1584 John Beighton was among those faithful to the queen [1]:

In the month of August, 1584, when Sir Ralph Sadler again came down to Sheffield, with Mr. Somer, to remove Queen Mary to Wingfield. ...

There were forty soldiers ordinarily in the house, "most of them being the sons" of the Earl's tenants, "of good account and otherwise well known to his Lordship to be faithful to the Queen's Majesty our Sovereign and trusty to him." They were under the command of Mr. Bentall, the gentleman porter, "a gentleman of good wisdom and good trust by long experience;" and were armed with "calyvers, pertaysans, and halberds," "and such other furniture" as might be appointed them. They also wore swords and daggers, and were ordered not to lay them aside until they went to bed; and even there their weapons were to be ever at the bed side, that each might "be ready of offend and defend when occasion shall require." Among the soldiers, of whom Sadler gives a list, may be recognised the names of many old Hallamshire yeoman families.
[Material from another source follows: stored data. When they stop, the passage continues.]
Relaxed structures: Mg3Y

In Mg3Y, every Y atom was replaced by Ca, Sc or La. Each began in the structure of Mg3Y, and the atoms and the lattice relaxed within its symmetry.

Mg3Y (P63/mmc), relaxed in vdW-DF-cx (VASP):
{"group": "P6_3/mmc", "cell": {"a": 6.658, "c": 5.147}, "sites": [["Mg", "6h", 0.1631, 0.3262, 0.25], ["Y", "2d", "1/3", "2/3", 0.75]]}

Mg3Y (P63/mmc), relaxed in r2SCAN+SOC (our DFT code):
{"group": "P6_3/mmc", "cell": {"a": 6.703, "c": 5.152}, "sites": [["Mg", "6h", 0.1612, 0.3225, 0.25], ["Y", "2d", "1/3", "2/3", 0.75]]}

Mg3Y (P63/mmc), relaxed in SCAN+rVV10 (VASP):
{"group": "P6_3/mmc", "cell": {"a": 6.665, "c": 5.138}, "sites": [["Mg", "6h", 0.1613, 0.3225, 0.25], ["Y", "2d", "1/3", "2/3", 0.75]]}

Mg3Ca (P63/mmc), relaxed in vdW-DF-cx (VASP):
{"group": "P6_3/mmc", "cell": {"a": 6.813, "c": 5.301}, "sites": [["Ca", "2d", "1/3", "2/3", 0.75], ["Mg", "6h", 0.1595, 0.319, 0.25]]}

Mg3Ca (P63/mmc), relaxed in r2SCAN+SOC (our DFT code):
{"group": "P6_3/mmc", "cell": {"a": 6.852, "c": 5.285}, "sites": [["Ca", "2d", "1/3", "2/3", 0.75], ["Mg", "6h", 0.1576, 0.3152, 0.25]]}

Mg3Ca (P63/mmc), relaxed in SCAN+rVV10 (VASP):
{"group": "P6_3/mmc", "cell": {"a": 6.835, "c": 5.26}, "sites": [["Ca", "2d", "1/3", "2/3", 0.75], ["Mg", "6h", 0.157, 0.314, 0.25]]}

Mg3Sc (P63/mmc), relaxed in r2SCAN (our DFT code):
{"group": "P6_3/mmc", "cell": {"a": 6.431, "c": 5.097}, "sites": [["Mg", "6h", 0.1663, 0.3327, 0.25], ["Sc", "2d", "1/3", "2/3", 0.75]]}

Mg3Sc (P63/mmc), relaxed in PBEsol (our DFT code):
{"group": "P6_3/mmc", "cell": {"a": 6.394, "c": 5.061}, "sites": [["Mg", "6h", 0.1671, 0.3342, 0.25], ["Sc", "2d", "1/3", "2/3", 0.75]]}

Mg3Sc (P63/mmc), relaxed in vdW-DF-cx (VASP):
{"group": "P6_3/mmc", "cell": {"a": 6.419, "c": 5.078}, "sites": [["Mg", "6h", 0.1671, 0.3342, 0.25], ["Sc", "2d", "1/3", "2/3", 0.75]]}

Mg3Sc (P63/mmc), relaxed in r2SCAN+SOC (our DFT code):
{"group": "P6_3/mmc", "cell": {"a": 6.433, "c": 5.094}, "sites": [["Mg", "6h", 0.1663, 0.3326, 0.25], ["Sc", "2d", "1/3", "2/3", 0.75]]}

Mg3Sc (P63/mmc), relaxed in SCAN+rVV10 (VASP):
{"group": "P6_3/mmc", "cell": {"a": 6.401, "c": 5.071}, "sites": [["Mg", "6h", 0.1661, 0.3323, 0.25], ["Sc", "2d", "1/3", "2/3", 0.75]]}

Mg3Sc (P63/mmc), relaxed in HSE06 (our DFT code):
{"group": "P6_3/mmc", "cell": {"a": 6.439, "c": 5.114}, "sites": [["Mg", "6h", 0.1667, 0.3334, 0.25], ["Sc", "2d", "1/3", "2/3", 0.75]]}

Mg3La (P63/mmc), relaxed in vdW-DF-cx (VASP):
{"group": "P6_3/mmc", "cell": {"a": 6.887, "c": 5.253}, "sites": [["La", "2d", "1/3", "2/3", 0.75], ["Mg", "6h", 0.1612, 0.3223, 0.25]]}

Mg3La (P63/mmc), relaxed in r2SCAN+SOC (our DFT code):
{"group": "P6_3/mmc", "cell": {"a": 6.964, "c": 5.253}, "sites": [["La", "2d", "1/3", "2/3", 0.75], ["Mg", "6h", 0.1585, 0.3169, 0.25]]}

Mg3La (P63/mmc), relaxed in SCAN+rVV10 (VASP):
{"group": "P6_3/mmc", "cell": {"a": 6.921, "c": 5.234}, "sites": [["La", "2d", "1/3", "2/3", 0.75], ["Mg", "6h", 0.1584, 0.3168, 0.25]]}

Mg3La (P63/mmc), relaxed in HSE06 (our DFT code):
{"group": "P6_3/mmc", "cell": {"a": 6.977, "c": 5.25}, "sites": [["La", "2d", "1/3", "2/3", 0.75], ["Mg", "6h", 0.1591, 0.3182, 0.25]]}

Mg3La (P63/mmc), relaxed in rev-vdW-DF2 (CP2K):
{"group": "P6_3/mmc", "cell": {"a": 6.986, "c": 5.29}, "sites": [["La", "2d", "1/3", "2/3", 0.75], ["Mg", "6h", 0.161, 0.3221, 0.25]]}

Mg3Ca (P63/mmc), held on the lattice of Mg3Y, relaxed in r2SCAN (our DFT code):
{"group": "P6_3/mmc", "cell": {"a": 6.699, "c": 5.158}, "sites": [["Ca", "2d", "1/3", "2/3", 0.75], ["Mg", "6h", 0.1585, 0.317, 0.25]]}

Mg3Ca (P63/mmc), held on the lattice of Mg3Y, relaxed in PBEsol (our DFT code):
{"group": "P6_3/mmc", "cell": {"a": 6.632, "c": 5.134}, "sites": [["Ca", "2d", "1/3", "2/3", 0.75], ["Mg", "6h", 0.16, 0.32, 0.25]]}

Mg3Ca (P63/mmc), held on the lattice of Mg3Y, relaxed in vdW-DF-cx (VASP):
{"group": "P6_3/mmc", "cell": {"a": 6.658, "c": 5.147}, "sites": [["Ca", "2d", "1/3", "2/3", 0.75], ["Mg", "6h", 0.16, 0.3201, 0.25]]}

Mg3Ca (P63/mmc), held on the lattice of Mg3Y, relaxed in r2SCAN+SOC (our DFT code):
{"group": "P6_3/mmc", "cell": {"a": 6.703, "c": 5.151}, "sites": [["Ca", "2d", "1/3", "2/3", 0.75], ["Mg", "6h", 0.1584, 0.3167, 0.25]]}

Mg3Ca (P63/mmc), held on the lattice of Mg3Y, relaxed in SCAN+rVV10 (VASP):
{"group": "P6_3/mmc", "cell": {"a": 6.665, "c": 5.137}, "sites": [["Ca", "2d", "1/3", "2/3", 0.75], ["Mg", "6h", 0.1583, 0.3165, 0.25]]}

Mg3Ca (P63/mmc), held on the lattice of Mg3Y, relaxed in HSE06 (our DFT code):
{"group": "P6_3/mmc", "cell": {"a": 6.708, "c": 5.17}, "sites": [["Ca", "2d", "1/3", "2/3", 0.75], ["Mg", "6h", 0.1591, 0.3182, 0.25]]}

There were Henry Waterhouse, of Onesacre; two Brownells, two Parkers, two Hawkesworths, Edward Hudson, Rowland Longston, Tho. Darwin, Geo. Ronksley, Thos. Chapman, Wm. Moreton, Wm. Sparrow, Henry Rogers, Thos. Bright, Edw. Creswick, Hy. Wilcoxon, Thos. Machin, John Beighton, Roger Smylter, and some others


Footnotes:

[1] John Daniel Leader, Mary queen of Scots in captivity: a narrative of events from January 1569 to December 1584 (London, 1880), 236, [GoogleBooks].